Researchers at Hartford Financial Services Group Inc., Hartford, have published that finding in a summary of results from a survey of 580 parents of children with special needs.

There are about 2.6 million U.S. children with special needs, and 3% of the parents surveyed said they spend $500 or more per month to cope with their children’s disabilities, the researchers report.

About 60% of the parents expect disability-related costs to continue into adulthood, but fewer than half have a plan for covering the costs, the researchers found.

When the researchers looked at results for parents who said they have made plans, about 65% said the plans consisted of buying life insurance.
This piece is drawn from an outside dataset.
18.13; H166 5.56 5.40 16.53; H167 6.95 5.12 18.48; H168 4.95 6.46 18.60"}, "run_times": ["relaxations with the learned potential PET-MAD and D3(BJ) (160 atoms): 26 s on 8 vCPUs (AMD EPYC).", "search for the step's paths with the learned potential PET-MAD and D3(BJ) (168 atoms): 5,392 s on 16 vCPUs (AMD EPYC).", "r²SCAN+rVV10 relaxation in our DFT code, with the learned potential PET-MAD choosing the steps, 5 runs (160 to 168 atoms): 53 to 88 s each on 16 vCPUs (AMD EPYC).", "r²SCAN+rVV10 single point in our DFT code, with a search for lower electronic states, 8 runs (160 to 168 atoms): 112 to 173 s each on 16 vCPUs (AMD EPYC).", "r²SCAN+rVV10 relaxation of a molecule in our DFT code, with the learned potential PET-MAD choosing the steps, 2 runs (2 to 8 atoms): 16 s each on 8 vCPUs (AMD EPYC).", "r²SCAN+rVV10 single point of a molecule in our DFT code, with a search for lower electronic states, 2 runs (2 to 8 atoms): 16 to 25 s each on 8 vCPUs (AMD EPYC).", "r²SCAN+rVV10 search for saddles and their ends in our DFT code, with the learned potential PET-MAD choosing the steps (168 atoms): 1,335 s on 16 vCPUs (AMD EPYC).", "rev-vdW-DF2 single point of a molecule in our DFT code, with a search for lower electronic states, 2 runs (2 to 8 atoms): 9 to 11 s each on 8 vCPUs (AMD EPYC).", "RPBE single point of a molecule in our DFT code, with a search for lower electronic states, 2 runs (2 to 8 atoms): 6 s each on 8 vCPUs (AMD EPYC).", "HSE06-D3(BJ) single point of a molecule in our DFT code, with a search for lower electronic states, 2 runs (2 to 8 atoms): 11 to 13 s each on 8 vCPUs (AMD EPYC).", "ωB97M-V single point of a molecule in our DFT code, with a search for lower electronic states, 2 runs (2 to 8 atoms): 28 to 54 s each on 8 vCPUs (AMD EPYC).", "rev-vdW-DF2 single point in our DFT code, with a search for lower electronic states (160 atoms): 112 s on 16 vCPUs (AMD EPYC).", "RPBE single point in our DFT code, with a search for lower electronic states (160 atoms): 61 s on 16 vCPUs (AMD EPYC).", "HSE06-D3(BJ) single point in our DFT code, with a search for lower electronic states (160 atoms): 22 s on one H100.", "ωB97M-V single point in our DFT code, with a search for lower electronic states (160 atoms): 87 s on one H200.", "rev-vdW-DF2 single points on 4 structures in our DFT code, with a search for lower electronic states (168 atoms): 317 s on 16 vCPUs (AMD EPYC).", "RPBE single points on 4 structures in our DFT code, with a search for lower electronic states (168 atoms): 372 s on 16 vCPUs (AMD EPYC).", "HSE06-D3(BJ) single points on 4 structures in our DFT code, with a search for lower electronic states (168 atoms): 78 s on one H200.", "ωB97M-V single points on 4 structures in our DFT code, with a search for lower electronic states (168 atoms): 378 s on one H200.", "r²SCAN+rVV10 force constants by finite differences in our DFT code, 5 runs (160 to 168 atoms): 568 to 1,666 s each on 16 vCPUs (AMD EPYC).", "r²SCAN+rVV10 force constants by finite differences in our DFT code, 2 runs (2 to 8 atoms): 22 to 80 s each on 8 vCPUs (AMD EPYC).", "single points of a molecule or a capped cluster in HSE06-D3(BJ), ωB97M-V, r²SCAN+rVV10, in a triple-zeta basis, in our DFT code, 7 runs (2 to 22 atoms): 4 to 40 s each on 8 vCPUs (AMD EPYC, Intel Xeon).", "CCSD(T) of a molecule or a capped cluster in a triple-zeta basis, with MP2 in a quadruple-zeta one, in our DFT code, 3 runs (2 to 14 atoms): 4 to 53 s each on 8 vCPUs (AMD EPYC, Intel Xeon).", "CCSD(T) of a molecule or a capped cluster in a triple-zeta basis, with MP2 in a quadruple-zeta one, in our DFT code, 4 runs (20 to 22 atoms): 67 to 142 s each on 16 vCPUs (AMD EPYC)."]}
ranked by DFT": 22, "forms that DFT began to relax": 9}, "B3LYP-D4_harmonic_wavenumbers_cm⁻¹": "35 38 54 78 94 131 139 157 174 192 200 211 216 238 260 268 279 292 307 326 337 424 430 452 457 477 490 518 531 607 609 628 662 665 711 718 796 831 932 1104 1156 1206 1475 1610 1697 3282 3779 3795 3802 3825 3828", "B3LYP-D4_atoms_Å": "Ta 0.000 0.000 0.000; O 0.234 -1.812 -1.223; C -0.096 -2.166 -2.392; C 0.261 -3.652 -2.699; F -0.176 -4.038 -3.902; F -0.274 -4.476 -1.780; F 1.597 -3.827 -2.670; O -0.629 -1.493 -3.277; O -1.857 -0.474 -0.107; O 1.814 0.288 -0.578; O 0.384 -0.990 1.597; O -0.487 0.887 -2.048; O -0.271 1.754 0.729; H -2.408 -0.848 -0.810; H 2.261 0.076 -1.410; H 1.266 -1.055 1.995; H 0.224 1.430 -2.426; H -0.636 0.142 -2.689; H 0.420 2.429 0.813", "its_clusters_with_outer_waters": [{"hydrogen_bonds_given_to_the_outer_waters": 5, "hydrogen_bonds_taken_from_them": 6, "ωB97M-V_charge_on_them_e": 0.14, "B3LYP-D4_bonds_to_the_centre_Å": {"carboxyl O of C₂F₃O₂": [2.206], "OH": [1.883, 1.898, 1.94, 1.967], "H₂O": [2.283]}, "ωB97M-V_chemical_potential_less_that_with_no_outer_waters_kJ_per_mol": -6.6}], "the_first_cluster's_B3LYP-D4_atoms_Å": "Ta 0.000 0.000 0.000; O -0.105 -2.070 -0.756; C -0.304 -2.628 -1.865; C -0.357 -4.183 -1.777; F -0.548 -4.747 -2.974; F -1.360 -4.576 -0.971; F 0.790 -4.669 -1.270; O -0.453 -2.100 -2.977; O -1.889 -0.052 -0.176; O 1.901 -0.230 -0.453; O 0.111 -0.603 1.781; O -0.113 0.477 -2.229; O 0.140 1.919 0.251; H -2.586 -0.100 -0.891; H 2.289 -0.508 -1.325; H 0.863 -0.804 2.416; H 0.682 0.959 -2.616; H -0.230 -0.361 -2.740; H 1.005 2.352 0.075; O 3.887 -0.764 1.353; H 3.187 -0.547 0.687; H 4.430 0.036 1.418; O -1.453 3.848 -4.925; H -1.763 3.250 -4.196; H -1.924 3.550 -5.717; O -3.729 0.000 -2.098; H -3.560 -0.706 -2.764; H -3.356 0.820 -2.492; O 1.957 1.794 -3.196; H 1.730 2.479 -3.878; H 2.315 2.263 -2.413; O 1.900 -2.613 -4.511; H 0.981 -2.512 -4.198; H 1.881 -2.341 -5.442; O -2.208 2.227 -2.872; H -1.451 1.618 -2.724; H -2.221 2.768 -2.044; O 1.250 3.563 -5.124; H 1.630 4.448 -5.016; H 0.268 3.694 -5.072; O 2.128 -1.153 3.381; H 2.234 -0.485 4.076; H 2.866 -0.987 2.739; O -2.017 3.498 -0.440; H -1.718 4.419 -0.475; H -1.227 2.983 -0.147; O 3.081 -0.724 -2.831; H 2.785 0.146 -3.175; H 2.684 -1.389 -3.439; O -3.158 -2.056 -3.879; H -3.243 -1.814 -4.814; H -2.198 -2.149 -3.728; O 2.733 2.456 -0.601; H 3.524 2.799 -0.159; H 2.733 1.485 -0.452"}], "run_times": ["a search by a learned potential (OrbMol-v2, with a cheap continuum), with single points by B3LYP-D4 in C-PCM water in PySCF, 3 runs (3 to 14 atoms): 18 to 81 s each on 8 vCPUs (AMD EPYC, Intel Xeon).", "relaxation of the likeliest forms by B3LYP-D4 in C-PCM water, in PySCF, 2 runs (14 to 19 atoms): 387 to 924 s each on 8 vCPUs (AMD EPYC).", "a search by a learned potential (OrbMol-v2, with a cheap continuum), with single points and forces by B3LYP-D4 in C-PCM water in PySCF, 2 runs (20 to 22 atoms): 181 to 876 s each on 8 vCPUs (AMD EPYC).", "relaxation of the likeliest forms by B3LYP-D4 in C-PCM water, in PySCF, 3 runs (3 to 11 atoms): 17 to 52 s each on 4 vCPUs (AMD EPYC, Intel Xeon).", "vibrations by B3LYP-D4 in C-PCM water, in PySCF, 3 runs (3 to 11 atoms): 5 to 230 s each on 4 vCPUs (AMD EPYC, Intel Xeon).", "def2-TZVPD single points in PySCF, in four functionals in SMD water, and in ωB97M-V also in C-PCM and a vacuum, 11 runs (3 to 19 atoms): 11 to 893 s each on 4 vCPUs (AMD EPYC, Intel Xeon).", "vibrations by B3LYP-D4 in C-PCM water, in PySCF, 3 runs (14 to 19 atoms): 143 to 614 s each on 16 vCPUs (AMD EPYC).", "a search for forms with more bound waters by a learned potential (OrbMol-v2, with a cheap continuum), with single points by B3LYP-D4 in C-PCM water in PySCF, 2 runs (17 to 22 atoms): 41 to 80 s each on 8 vCPUs (AMD EPYC).", "a search of outer waters by a learned potential (OrbMol-v2, with a cheap continuum), 8 runs (43 to 55 atoms): 445 to 1,354 s each on 32 vCPUs (AMD EPYC, Intel Xeon).", "relaxation with outer waters by B3LYP-D4 in C-PCM water, in PySCF, 13 runs (43 to 55 atoms): 409 to 1,776 s each on 16 vCPUs (AMD EPYC, Intel Xeon).", "a search of outer waters by a learned potential (OrbMol-v2, with a cheap continuum), with a closed-shell stand-in for the centre, 5 runs (50 to 55 atoms): 758 to 1,804 s each on 32 vCPUs (AMD EPYC, Intel Xeon).", "def2-TZVPD single points in PySCF, in three functionals in SMD water, 7 runs (43 to 50 atoms): 698 to 1,145 s each on 16 vCPUs (AMD EPYC).", "vibrations with outer waters by B3LYP-D4 in C-PCM water, in PySCF, 10 runs (43 to 55 atoms): 1,331 to 2,216 s each on 32 vCPUs (AMD EPYC, Intel Xeon).", "def2-TZVPD single points in PySCF, in three functionals in SMD water (55 atoms): 1,021 s on 32 vCPUs (AMD EPYC)."]}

The percentage of parents with life insurance was 85% for parents of children ages 4 and under, but just 46% for parents with children ages 13 to 18.

About 51% of the parents with a policy did not know that they could use the accumulated cash value in a permanent life insurance policy during the child’s lifetime to cover some of the cost of their children’s needs, and 72% of those who knew they could do this did not take advantage of that feature.

Only 42% of the parents said they were confident that the arrangements they have made for their children would cover their children’s lifetime needs.

Meanwhile, only 16% of the parents with a plan created it with the help of a financial advisor or attorney, the researchers found.

As a result, 50% of the parents of special needs children plan to leave money directly to the children, and 58% have named their children as the beneficiaries of their estates, the researchers report.

Either move could disqualify the children for government benefits and services, Hartford says.